_Problem to solve_:
Reproduce the data exactly, leaving nothing out.

_Data shown_:
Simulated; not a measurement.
{"formula": "Th(SO4)(TeO3)", "space_group": "P2_1/c", "property": "Bader charges", "method": {"name": "r²SCAN, with Bader's analysis of the density", "program": "our DFT code", "known_error": "In our tests on over 100 crystals, our DFT code's and VASP's mean charges of an element differed by 0.01 e in the median, and by about 0.3 e at most, in perchlorates, where our DFT code's match a calculation with all the electrons."}, "notes": ["Sites are numbered by element in the order of the structure's list, and are given only where an element's atoms differ by 0.05 e or more.", "A Bader charge is not an oxidation state: in a salt it's usually smaller, and in an alloy it also counts how the atoms share the space.", "Our own script averages the atoms' charges, and gives any maximum of the density on a bond between two like atoms of a non-metal or metalloid to those atoms.", "The values leave out spin–orbit coupling.", "The remaining notes are on the crystal's structure and ground state.", "The gap in r²SCAN is typically 20 to 30% too narrow, by our tests."], "structure": {"cell": {"a": 7.058, "b": 9.672, "c": 8.831, "beta": 103.86}, "sites": [["Th", "4e", 0.2072, 0.0345, 0.3727], ["Te", "4e", 0.3463, 0.0937, 0.7811], ["S", "4e", 0.1123, 0.6849, 0.5176], ["O", "4e", 0.0445, 0.6006, 0.3768], ["O", "4e", 0.0534, 0.2329, 0.9202], ["O", "4e", 0.1089, 0.0531, 0.6348], ["O", "4e", 0.2303, 0.699, 0.9835], ["O", "4e", 0.2432, 0.5995, 0.6402], ["O", "4e", 0.3472, 0.2149, 0.2711], ["O", "4e", 0.4643, 0.0611, 0.6146]], "relaxed_in": "r²SCAN", "starting_structure": "a measured one from the Crystallography Open Database"}, "values": {"mean_charges_e": {"Th": 2.96, "Te": 2.41, "S": 4.11, "O": -1.35}, "charges_of_unlike_sites_e": {"O1": -1.44, "O2": -1.43, "O3": -1.27, "O4": -1.43, "O5": -1.43, "O6": -1.23, "O7": -1.26}, "mean_basin_volumes_Å3": {"Th": 16.8, "Te": 21.4, "S": 3.4, "O": 14.8}}, "ground_state": {"method": "r²SCAN", "program": "our DFT code", "energy_above_hull_meV_per_atom": 0, "magnetic_order": "none"}, "notes_on_the_results": {"notes": ["The remaining notes are on the crystal's structure and ground state.", "Another structure of this formula, a measured one (COD 4334439) in space group P2_1/c too but with its atoms arranged differently, lies 8 meV per atom above the crystal."]}, "run_times": {"this_property": ["Our DFT code, r²SCAN single point with Bader charges (40 atoms, 72 k-points): 28 s on 16 vCPUs (AMD EPYC)."]}}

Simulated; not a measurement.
{"formula": "La3SbO7", "space_group": "P-1", "property": "spin–orbit splittings at the band edges", "method": {"name": "r²SCAN with spin–orbit coupling", "program": "dft", "known_error": "In our tests on 11 semiconductors with no atom heavier than tellurium, r²SCAN's split-off energies were typically 5% under the measured ones (in Carrier and Wei, arXiv:cond-mat/0403409), while its gaps are usually too narrow, and its spin splittings have had only one test against measurement (Sakano et al., arXiv:1205.3005)."}, "notes": ["The bands, and so the gap, were made self-consistent with spin–orbit coupling, with no atom moved.", "The crystal has an inversion, which with time reversal keeps every level twofold, so no band's spins are split.", "Coordinates of k are in the reciprocal axes of the conventional cell.", "The remaining notes are on the crystal's structure and ground state.", "The gap in r²SCAN is typically 20 to 30% too narrow, by our tests."], "values": {"r²SCAN_gap_without_the_coupling_eV": 3.81, "r²SCAN_gap_with_the_coupling_eV": 3.81, "valence_top_at": "zone-boundary point k = (0.5, 0, 0)", "conduction_bottom_at": "Γ", "valence_spin_splitting_meV": 0, "valence_spin_splitting_coefficient_α_eV_Å": 0, "conduction_spin_splitting_meV": 0, "conduction_spin_splitting_coefficient_α_eV_Å": 0}, "structure": {"cell": {"a": 6.716, "b": 6.735, "c": 7.866, "alpha": 73.1, "beta": 89.93, "gamma": 82.54}, "sites": [["La", "2i", 0.2527, 0.484, 0.3815], ["La", "2i", 0.2583, 0.4741, 0.8801], ["La", "2i", 0.4622, 0.9958, 0.2522], ["Sb", "1a", 0, 0, 0], ["Sb", "1b", 0, 0, 0.5], ["O", "2i", 0.0738, 0.6861, 0.602], ["O", "2i", 0.0756, 0.6904, 0.0525], ["O", "2i", 0.0799, 0.9506, 0.263], ["O", "2i", 0.2775, 0.0616, 0.5136], ["O", "2i", 0.2793, 0.0614, 0.9566], ["O", "2i", 0.4346, 0.3594, 0.1646], ["O", "2i", 0.4469, 0.3659, 0.6551]], "relaxed_in": "r²SCAN", "starting_structure": "a guess, made by putting other elements into another crystal's structure, and relaxing or resizing it with learned potentials"}, "ground_state": {"method": "r²SCAN", "program": "dft", "energy_above_hull_meV_per_atom": 16, "magnetic_order": "none"}, "notes_on_the_results": {"notes": ["Without the coupling, neither edge is a threefold level that lies clear of the other bands, so no split-off energy is given.", "The remaining notes are on the crystal's structure and ground state.", "The crystal lies 16 meV per atom above another structure of this formula, one from the Materials Project in space group Cmcm."]}, "run_times": {"this_property": ["r²SCAN+SOC single point with band energies (22 atoms, 36 k-points, with a search for the band edges over many further k-points): 29 s on 16 vCPUs (AMD EPYC)."]}}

_Result of the task_:
Simulated; not a measurement.
{"formula": "Th(SO4)(TeO3)", "space_group": "P2_1/c", "property": "Bader charges", "method": {"name": "r²SCAN, with Bader's analysis of the density", "program": "our DFT code", "known_error": "In our tests on over 100 crystals, our DFT code's and VASP's mean charges of an element differed by 0.01 e in the median, and by about 0.3 e at most, in perchlorates, where our DFT code's match a calculation with all the electrons."}, "notes": ["Sites are numbered by element in the order of the structure's list, and are given only where an element's atoms differ by 0.05 e or more.", "A Bader charge is not an oxidation state: in a salt it's usually smaller, and in an alloy it also counts how the atoms share the space.", "Our own script averages the atoms' charges, and gives any maximum of the density on a bond between two like atoms of a non-metal or metalloid to those atoms.", "The values leave out spin–orbit coupling.", "The remaining notes are on the crystal's structure and ground state.", "The gap in r²SCAN is typically 20 to 30% too narrow, by our tests."], "structure": {"cell": {"a": 7.058, "b": 9.672, "c": 8.831, "beta": 103.86}, "sites": [["Th", "4e", 0.2072, 0.0345, 0.3727], ["Te", "4e", 0.3463, 0.0937, 0.7811], ["S", "4e", 0.1123, 0.6849, 0.5176], ["O", "4e", 0.0445, 0.6006, 0.3768], ["O", "4e", 0.0534, 0.2329, 0.9202], ["O", "4e", 0.1089, 0.0531, 0.6348], ["O", "4e", 0.2303, 0.699, 0.9835], ["O", "4e", 0.2432, 0.5995, 0.6402], ["O", "4e", 0.3472, 0.2149, 0.2711], ["O", "4e", 0.4643, 0.0611, 0.6146]], "relaxed_in": "r²SCAN", "starting_structure": "a measured one from the Crystallography Open Database"}, "values": {"mean_charges_e": {"Th": 2.96, "Te": 2.41, "S": 4.11, "O": -1.35}, "charges_of_unlike_sites_e": {"O1": -1.44, "O2": -1.43, "O3": -1.27, "O4": -1.43, "O5": -1.43, "O6": -1.23, "O7": -1.26}, "mean_basin_volumes_Å3": {"Th": 16.8, "Te": 21.4, "S": 3.4, "O": 14.8}}, "ground_state": {"method": "r²SCAN", "program": "our DFT code", "energy_above_hull_meV_per_atom": 0, "magnetic_order": "none"}, "notes_on_the_results": {"notes": ["The remaining notes are on the crystal's structure and ground state.", "Another structure of this formula, a measured one (COD 4334439) in space group P2_1/c too but with its atoms arranged differently, lies 8 meV per atom above the crystal."]}, "run_times": {"this_property": ["Our DFT code, r²SCAN single point with Bader charges (40 atoms, 72 k-points): 28 s on 16 vCPUs (AMD EPYC)."]}}

Simulated; not a measurement.
{"formula": "La3SbO7", "space_group": "P-1", "property": "spin–orbit splittings at the band edges", "method": {"name": "r²SCAN with spin–orbit coupling", "program": "dft", "known_error": "In our tests on 11 semiconductors with no atom heavier than tellurium, r²SCAN's split-off energies were typically 5% under the measured ones (in Carrier and Wei, arXiv:cond-mat/0403409), while its gaps are usually too narrow, and its spin splittings have had only one test against measurement (Sakano et al., arXiv:1205.3005)."}, "notes": ["The bands, and so the gap, were made self-consistent with spin–orbit coupling, with no atom moved.", "The crystal has an inversion, which with time reversal keeps every level twofold, so no band's spins are split.", "Coordinates of k are in the reciprocal axes of the conventional cell.", "The remaining notes are on the crystal's structure and ground state.", "The gap in r²SCAN is typically 20 to 30% too narrow, by our tests."], "values": {"r²SCAN_gap_without_the_coupling_eV": 3.81, "r²SCAN_gap_with_the_coupling_eV": 3.81, "valence_top_at": "zone-boundary point k = (0.5, 0, 0)", "conduction_bottom_at": "Γ", "valence_spin_splitting_meV": 0, "valence_spin_splitting_coefficient_α_eV_Å": 0, "conduction_spin_splitting_meV": 0, "conduction_spin_splitting_coefficient_α_eV_Å": 0}, "structure": {"cell": {"a": 6.716, "b": 6.735, "c": 7.866, "alpha": 73.1, "beta": 89.93, "gamma": 82.54}, "sites": [["La", "2i", 0.2527, 0.484, 0.3815], ["La", "2i", 0.2583, 0.4741, 0.8801], ["La", "2i", 0.4622, 0.9958, 0.2522], ["Sb", "1a", 0, 0, 0], ["Sb", "1b", 0, 0, 0.5], ["O", "2i", 0.0738, 0.6861, 0.602], ["O", "2i", 0.0756, 0.6904, 0.0525], ["O", "2i", 0.0799, 0.9506, 0.263], ["O", "2i", 0.2775, 0.0616, 0.5136], ["O", "2i", 0.2793, 0.0614, 0.9566], ["O", "2i", 0.4346, 0.3594, 0.1646], ["O", "2i", 0.4469, 0.3659, 0.6551]], "relaxed_in": "r²SCAN", "starting_structure": "a guess, made by putting other elements into another crystal's structure, and relaxing or resizing it with learned potentials"}, "ground_state": {"method": "r²SCAN", "program": "dft", "energy_above_hull_meV_per_atom": 16, "magnetic_order": "none"}, "notes_on_the_results": {"notes": ["Without the coupling, neither edge is a threefold level that lies clear of the other bands, so no split-off energy is given.", "The remaining notes are on the crystal's structure and ground state.", "The crystal lies 16 meV per atom above another structure of this formula, one from the Materials Project in space group Cmcm."]}, "run_times": {"this_property": ["r²SCAN+SOC single point with band energies (22 atoms, 36 k-points, with a search for the band edges over many further k-points): 29 s on 16 vCPUs (AMD EPYC)."]}}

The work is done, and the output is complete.